If we look at the transaction id which is 0x33, this is the same as the transaction id of the descriptor block showing that these belong to the same transaction, and if we also look at the s_sequence of the superblock which points to the first commit id of the log is also 0x33. As this is the first transaction, s_sequence is holding its commit id.
Revocation Blocks
A block in the journal log is marked as revoked when it is no longer being journaled.
For example: Consider a meta journalling filesystem where a block that used to store some meta information is deallocated and re-allocated as a data block, as a result, a block that was a journaled one is no longer journaled therefore a revocation record will be created marking the block as revoked. This prevents the filesystem from replaying this sort of block during journal recovery.

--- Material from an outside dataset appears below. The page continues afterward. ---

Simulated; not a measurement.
{"material": "amorphous SiO₂/largely crystalline HfO₂ with an oxide layer of 50% Mg and 50% Zr", "family": "dipole layers between amorphous silica and largely crystalline hafnia", "design": {"dopant": "Zr", "codopant": "Mg", "share": 50}, "added_cations_1e14_per_cm2": {"Mg": 3.63, "Zr": 3.63}, "method": "Learned potentials made this structure. NEP89 quenched the two films, and PET-MAD relaxed them, and then, with every mass set to 25 u, melted the middle of the stack at 5000 K, held it at 3200 K for 4.5 ps, cooled it to 1400 K in 9 ps and then to 100 K, and relaxed it. r²SCAN at 500 eV (PAW, Γ point, dipole correction) then relaxed it for up to 12 steps, towards 0.12 eV/Å. Atoms tagged 0 stayed where the potentials put them, and those tagged 2 moved as one body. The undoped stacks' and crystalline oxides' values were calculated beforehand in the DFT code, with the same PAW files. A threshold shift is the vacuum step of a blank, which is the same stack with a layer of HfO₂, less this stack's.", "check_against_measurements": "This method missed its check: for six elements, differences between mean shifts were 0.32 V off, where 0.25 was allowed and predicting no change gives 0.44. That supports a large change's direction, and not its size. The other quantities are unchecked. No measured shift was compared for Zr.", "limits": "There is no silicon channel, gate metal or fixed charge, and the layer was put at the interface by hand. The potentials have no explicit long-range electrostatics. PET-MAD's energies favour large dipoles more than r²SCAN's do, so it probably exaggerates differences between layers. The slab's free faces can set its gap. The melt's height is fixed by an assumed volume for each oxide, which the added thickness mostly repeats.", "note": "This is one small glass. Its step scatters from glass to glass by 0.6 to 1.2 V, depending on the layer, so only the mean of many is a prediction. A state's shares are as the DFT code divides it among the atoms, and another division would give other shares.", "zero_of_the_shifts": "The blank only adds HfO₂ to HfO₂, which should shift nothing, yet its vacuum step lies 0.26 ± 0.05 V from that of the stack with no layer, for an unknown cause. So the zero of these shifts is unsure by about that much, and those from the blank were mostly more negative than the measured ones. This layer's mean shift is negative from the blank and positive from the stack with no layer, so the calculation doesn't show which way it moves a threshold.", "threshold_shift_of_all_cells_V": {"mean": -0.186, "standard_error": 0.068, "cells": 127, "mean_from_the_stack_with_no_layer": 0.075}, "r2SCAN": {"vacuum_step_hafnia_less_silica_eV": -2.286, "slab_gap_eV": 4.07, "highest_filled_state_shares": {"Si": 0.04, "O": 0.95, "Hf": 0.01, "Mg": 0.01, "Zr": 0.0}, "lowest_empty_state_shares": {"Si": 0.0, "O": 0.39, "Hf": 0.61, "Mg": 0.0, "Zr": 0.0}, "threshold_shift_V": 0.264, "largest_force_left_eV_per_angstrom": 0.102, "dopants": {"Mg": {"effective_coordination_number": 4.5, "oxygen_bond_angstrom": 2.05, "share_of_its_oxygens_on_Si": 0.27, "share_of_its_oxygens_on_Hf": 0.67}, "Zr": {"effective_coordination_number": 5.27, "oxygen_bond_angstrom": 2.077, "share_of_its_oxygens_on_Si": 0.4, "share_of_its_oxygens_on_Hf": 0.6}}, "Si_O_Si_bridges": 43, "oxygens_on_one_Si": 10, "O_O_bonds": 0}, "structure_from_the_learned_potentials": {"cell_angstrom": [10.5, 10.5, 29.0], "elements": "Si O Si O Si O Si Si O O O Si O Si O O O Si O O O O Si O Si O O O O Si O O O O O O Si Si Si Si Si O O O O O Si O O O O O O O O O Si O O O Si Si O O O Si O Si O O Si Si O O Hf Hf O O Hf O Hf O O O O Hf Hf O Hf O Hf O O Hf O O O O O Hf O Hf O O O O Hf O O O O Hf O O Hf O O Hf Hf O O Hf O Hf Hf O Hf O O O Hf O O O Hf O O O O O O Hf Hf O O Mg O O Zr Mg O Zr Mg O O Zr O O O Mg Zr O O O", "tags": "01010000111111011111110110011001001011101000011110000010000101001101001012122112212112211222111221112121111122121111221112221212122122122212122211111111111111111111", "positions_angstrom": [[3.743, 9.258, 7.537], [2.322, 4.947, 16.651], [0.996, 9.025, 6.695], [4.119, 0.928, 10.89], [5.669, 6.847, 7.703], [3.729, 0.395, 7.75], [1.188, 6.043, 6.376], [9.689, 3.949, 6.144], [7.963, 9.089, 12.83], [1.292, 8.498, 12.994], [9.241, 6.829, 13.582], [8.648, 1.399, 9.665], [1.82, 7.489, 10.698], [1.288, 3.47, 10.993], [6.398, 7.084, 9.128], [6.619, 6.858, 13.618], [8.259, 2.716, 10.667], [6.415, 5.204, 14.121], [0.402, 4.366, 9.981], [8.687, 0.154, 10.698], [4.894, 5.246, 14.721], [1.033, 4.267, 12.359], [3.985, 4.706, 6.497], [7.67, 1.134, 13.082], [3.768, 0.039, 12.203], [5.349, 4.508, 5.571], [6.988, 3.467, 7.405], [0.675, 1.97, 11.086], [2.318, 0.61, 12.713], [10.188, 5.199, 8.81], [9.614, 4.097, 7.772], [10.18, 0.166, 12.702], [8.946, 6.193, 9.094], [3.477, 3.138, 6.736], [3.432, 7.047, 13.246], [4.702, 2.614, 8.817], [7.011, 3.633, 11.284], [7.995, 7.463, 12.836], [4.276, 2.467, 10.384], [4.295, 1.884, 7.433], [0.993, 4.3, 13.958], [2.595, 9.152, 6.387], [4.532, 5.652, 7.747], [8.241, 4.316, 5.439], [0.747, 9.041, 8.306], [2.886, 3.308, 10.632], [2.523, 7.874, 12.158], [7.881, 7.076, 11.288], [10.123, 3.751, 14.628], [8.18, 1.117, 6.401], [0.695, 7.567, 6.028], [9.844, 1.242, 8.41], [0.072, 10.287, 6.207], [0.232, 5.026, 5.558], [1.324, 10.026, 10.549], [2.716, 5.594, 5.972], [6.854, 4.629, 6.254], [5.634, 1.477, 6.62], [7.288, 1.22, 8.812], [6.943, 4.3, 12.811], [9.772, 1.103, 6.759], [8.573, 0.062, 12.345], [5.046, 8.304, 7.2], [3.22, 8.6, 8.93], [6.966, 4.86, 10.247], [7.56, 6.308, 9.932], [6.85, 6.189, 6.763], [1.738, 8.761, 9.615], [0.929, 5.877, 7.987], [10.278, 2.436, 5.96], [0.968, 0.52, 11.784], [7.044, 1.832, 7.315], [6.966, 3.053, 17.97], [3.269, 3.073, 21.548], [5.756, 1.467, 17.338], [2.02, 6.565, 23.135], [6.123, 4.82, 23.558], [6.975, 9.021, 16.129], [3.428, 10.164, 19.419], [0.874, 4.816, 23.561], [2.021, 3.068, 23.135], [4.647, 10.094, 17.702], [8.518, 3.067, 21.549], [6.945, 6.406, 17.668], [1.911, 9.608, 18.185], [9.932, 8.316, 22.03], [7.27, 3.068, 23.135], [7.174, 8.401, 19.138], [3.044, 2.946, 19.448], [0.876, 8.316, 23.555], [4.683, 8.32, 22.03], [5.798, 10.069, 21.745], [4.586, 4.758, 19.875], [5.834, 4.805, 18.242], [4.561, 1.356, 19.84], [0.876, 1.318, 23.558], [8.517, 6.571, 21.548], [9.467, 1.41, 19.761], [1.268, 5.843, 14.415], [5.814, 8.149, 17.401], [3.317, 4.821, 23.507], [8.386, 6.653, 19.238], [0.546, 6.564, 21.745], [2.173, 0.884, 16.345], [4.2, 8.29, 19.848], [9.834, 4.82, 19.883], [8.472, 9.957, 19.474], [1.546, 2.908, 17.849], [0.548, 3.068, 21.744], [3.267, 10.067, 21.547], [9.771, 9.858, 17.902], [9.933, 4.816, 22.032], [9.477, 3.874, 17.6], [7.273, 4.897, 19.667], [0.806, 0.924, 17.833], [4.337, 3.119, 17.799], [8.568, 1.321, 23.506], [2.019, 10.066, 23.132], [8.505, 10.349, 16.287], [1.657, 6.864, 18.587], [4.718, 1.825, 15.62], [9.933, 1.318, 22.031], [6.125, 1.318, 23.56], [7.269, 6.569, 23.134], [8.568, 3.289, 19.364], [3.318, 8.318, 23.505], [3.302, 6.43, 19.452], [3.317, 1.32, 23.5], [9.683, 8.284, 19.924], [8.564, 4.819, 23.503], [4.683, 4.819, 22.031], [1.991, 1.197, 19.58], [8.568, 8.318, 23.507], [8.517, 10.07, 21.549], [0.746, 5.046, 18.101], [5.797, 3.068, 21.746], [3.268, 6.568, 21.548], [6.126, 8.321, 23.557], [7.331, 0.387, 18.124], [0.544, 10.067, 21.745], [7.332, 4.593, 15.316], [4.685, 1.318, 22.029], [7.271, 10.068, 23.136], [5.796, 6.57, 21.744], [5.548, 2.939, 11.26], [5.046, 8.304, 13.801], [4.447, 6.381, 17.753], [9.746, 9.239, 15.28], [8.707, 3.185, 15.866], [2.98, 9.486, 16.379], [4.435, 8.099, 15.722], [3.173, 6.348, 15.383], [6.064, 1.235, 14.149], [7.254, 1.498, 15.775], [9.8, 1.489, 16.498], [2.934, 2.775, 16.117], [9.785, 6.57, 17.811], [4.856, 10.371, 13.398], [2.058, 4.688, 19.643], [0.419, 8.225, 18.114], [0.282, 7.783, 14.49], [1.817, 7.907, 15.886], [2.256, 3.384, 14.408], [3.647, 8.99, 11.722]]}, "structure_after_r2SCAN": {"cell_angstrom": [10.5, 10.5, 29.0], "elements": "Si O Si O Si O Si Si O O O Si O Si O O O Si O O O O Si O Si O O O O Si O O O O O O Si Si Si Si Si O O O O O Si O O O O O O O O O Si O O O Si Si O O O Si O Si O O Si Si O O Hf Hf O O Hf O Hf O O O O Hf Hf O Hf O Hf O O Hf O O O O O Hf O Hf O O O O Hf O O O O Hf O O Hf O O Hf Hf O O Hf O Hf Hf O Hf O O O Hf O O O Hf O O O O O O Hf Hf O O Mg O O Zr Mg O Zr Mg O O Zr O O O Mg Zr O O O", "tags": "01010000111111011111110110011001001011101000011110000010000101001101001012122112212112211222111221112121111122121111221112221212122122122212122211111111111111111111", "positions_angstrom": [[3.743, 9.258, 7.537], [2.936, 5.046, 16.433], [0.996, 9.025, 6.695], [4.202, 0.983, 10.85], [5.669, 6.847, 7.703], [3.729, 0.395, 7.75], [1.188, 6.043, 6.376], [9.689, 3.949, 6.144], [8.049, 9.099, 12.815], [1.556, 8.51, 12.976], [9.514, 6.889, 13.46], [8.669, 1.374, 9.626], [1.886, 7.525, 10.681], [1.415, 3.566, 10.96], [6.398, 7.084, 9.128], [6.88, 6.791, 13.597], [8.353, 2.706, 10.606], [6.642, 5.16, 14.097], [0.422, 4.346, 9.955], [8.777, 0.088, 10.6], [5.083, 5.142, 14.542], [1.312, 4.528, 12.238], [3.985, 4.706, 6.497], [7.838, 1.177, 12.865], [3.901, 0.073, 12.143], [5.349, 4.508, 5.571], [6.988, 3.467, 7.405], [0.83, 2.071, 11.2], [2.456, 0.586, 12.703], [10.188, 5.199, 8.81], [9.614, 4.097, 7.772], [10.301, 0.134, 12.612], [8.946, 6.193, 9.094], [3.477, 3.138, 6.736], [3.722, 7.077, 13.093], [4.702, 2.614, 8.817], [7.142, 3.602, 11.299], [8.205, 7.47, 12.794], [4.365, 2.524, 10.387], [4.295, 1.884, 7.433], [1.26, 4.408, 13.829], [2.595, 9.152, 6.387], [4.532, 5.652, 7.747], [8.241, 4.316, 5.439], [0.747, 9.041, 8.306], [2.999, 3.39, 10.593], [2.726, 7.893, 12.066], [7.965, 7.161, 11.244], [10.306, 3.911, 14.34], [8.18, 1.117, 6.401], [0.695, 7.567, 6.028], [9.844, 1.242, 8.41], [0.072, 10.287, 6.207], [0.232, 5.026, 5.558], [1.421, 10.104, 10.502], [2.716, 5.594, 5.972], [6.854, 4.629, 6.254], [5.634, 1.477, 6.62], [7.288, 1.22, 8.812], [7.208, 4.179, 12.876], [9.772, 1.103, 6.759], [8.709, 0.026, 12.239], [5.046, 8.304, 7.2], [3.22, 8.6, 8.93], [7.036, 4.894, 10.351], [7.579, 6.335, 9.938], [6.85, 6.189, 6.763], [1.752, 8.793, 9.604], [0.929, 5.877, 7.987], [10.278, 2.436, 5.96], [1.108, 0.57, 11.771], [7.044, 1.832, 7.315], [7.673, 3.137, 17.706], [4.109, 3.215, 21.192], [6.301, 1.6, 17.156], [2.86, 6.707, 22.779], [6.963, 4.961, 23.202], [7.444, 9.224, 15.922], [4.098, 10.31, 19.088], [1.714, 4.958, 23.205], [2.861, 3.209, 22.779], [5.233, 10.255, 17.373], [9.358, 3.208, 21.193], [7.617, 6.656, 17.376], [2.529, 9.782, 17.952], [10.772, 8.457, 21.674], [8.11, 3.209, 22.779], [7.884, 8.55, 18.89], [3.765, 3.12, 19.133], [1.716, 8.458, 23.199], [5.523, 8.461, 21.674], [6.637, 10.211, 21.389], [5.375, 4.917, 19.514], [6.597, 4.965, 17.775], [5.335, 1.494, 19.44], [1.715, 1.459, 23.202], [9.357, 6.712, 21.192], [10.293, 1.55, 19.385], [1.594, 5.888, 14.422], [6.35, 8.304, 17.194], [4.156, 4.962, 23.151], [9.099, 6.834, 18.897], [1.386, 6.706, 21.389], [2.699, 1.065, 16.118], [4.992, 8.42, 19.412], [10.596, 4.954, 19.563], [9.181, 10.077, 19.158], [2.15, 3.072, 17.632], [1.388, 3.209, 21.388], [4.107, 10.208, 21.191], [10.407, 9.98, 17.563], [10.773, 4.957, 21.676], [10.11, 4.071, 17.296], [8.031, 5.064, 19.263], [1.387, 1.102, 17.642], [4.997, 3.303, 17.488], [9.407, 1.463, 23.15], [2.859, 10.208, 22.776], [9.005, 10.511, 16.064], [2.354, 7.001, 18.322], [5.202, 1.921, 15.429], [10.773, 1.46, 21.675], [6.965, 1.459, 23.204], [8.109, 6.71, 22.778], [9.281, 3.443, 19.039], [4.157, 8.459, 23.149], [4.039, 6.537, 19.109], [4.157, 1.461, 23.144], [10.439, 8.422, 19.585], [9.404, 4.96, 23.147], [5.523, 4.96, 21.675], [2.735, 1.367, 19.313], [9.408, 8.46, 23.151], [9.357, 10.211, 21.193], [1.409, 5.192, 17.852], [6.636, 3.21, 21.39], [4.108, 6.71, 21.192], [6.966, 8.462, 23.202], [7.933, 0.539, 17.936], [1.384, 10.208, 21.389], [7.446, 4.668, 15.449], [5.525, 1.459, 21.673], [8.111, 10.21, 22.78], [6.636, 6.711, 21.388], [5.644, 2.975, 11.275], [5.37, 8.408, 13.543], [5.11, 6.473, 17.368], [10.113, 9.341, 15.021], [9.1, 3.27, 15.723], [3.476, 9.678, 16.05], [4.876, 8.228, 15.482], [3.596, 6.515, 15.204], [6.347, 1.248, 13.996], [7.728, 1.606, 15.537], [10.285, 1.674, 16.298], [3.473, 2.955, 15.838], [10.464, 6.728, 17.432], [5.03, 10.428, 13.3], [2.803, 4.846, 19.372], [1.153, 8.356, 17.704], [0.567, 7.771, 14.455], [2.209, 8.077, 15.758], [2.425, 3.372, 14.255], [3.817, 9.035, 11.615]]}, "run_times": ["melt and quench of 2 cells with the learned potential PET-MAD, 64 runs (164 atoms): 2,145 to 4,724 s each on 4 vCPUs (AMD EPYC, Intel Xeon).", "r²SCAN relaxation, 127 runs (164 atoms): 98 to 1,416 s each on 16 vCPUs (AMD EPYC, Intel Xeon).", "HSE06 single point, 4 runs (164 atoms): 370 to 740 s each on 16 vCPUs (AMD EPYC, Intel Xeon)."]}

typedef struct jbd2_journal_revoke_header_s
{
journal_header_t r_header;
__be32 r_count; /* Count of bytes used in the block */
} jbd2_journal_revoke_header_t;
A revocation block uses an entire block, where the 1st 16 bytes will be jbd2_journal_revoke_header_s following it one can find a list of block numbers (4bytes or 8bytes each depending on superblock configuration) of revoked blocks. And the last 4 bytes are left for jbd2_journal_block_tail.
Conclusion
In this blog, we have discussed various block types of journal log, their purposes, and the associated data structures. We have also seen the structure of a transaction and the overall layout of the journal log.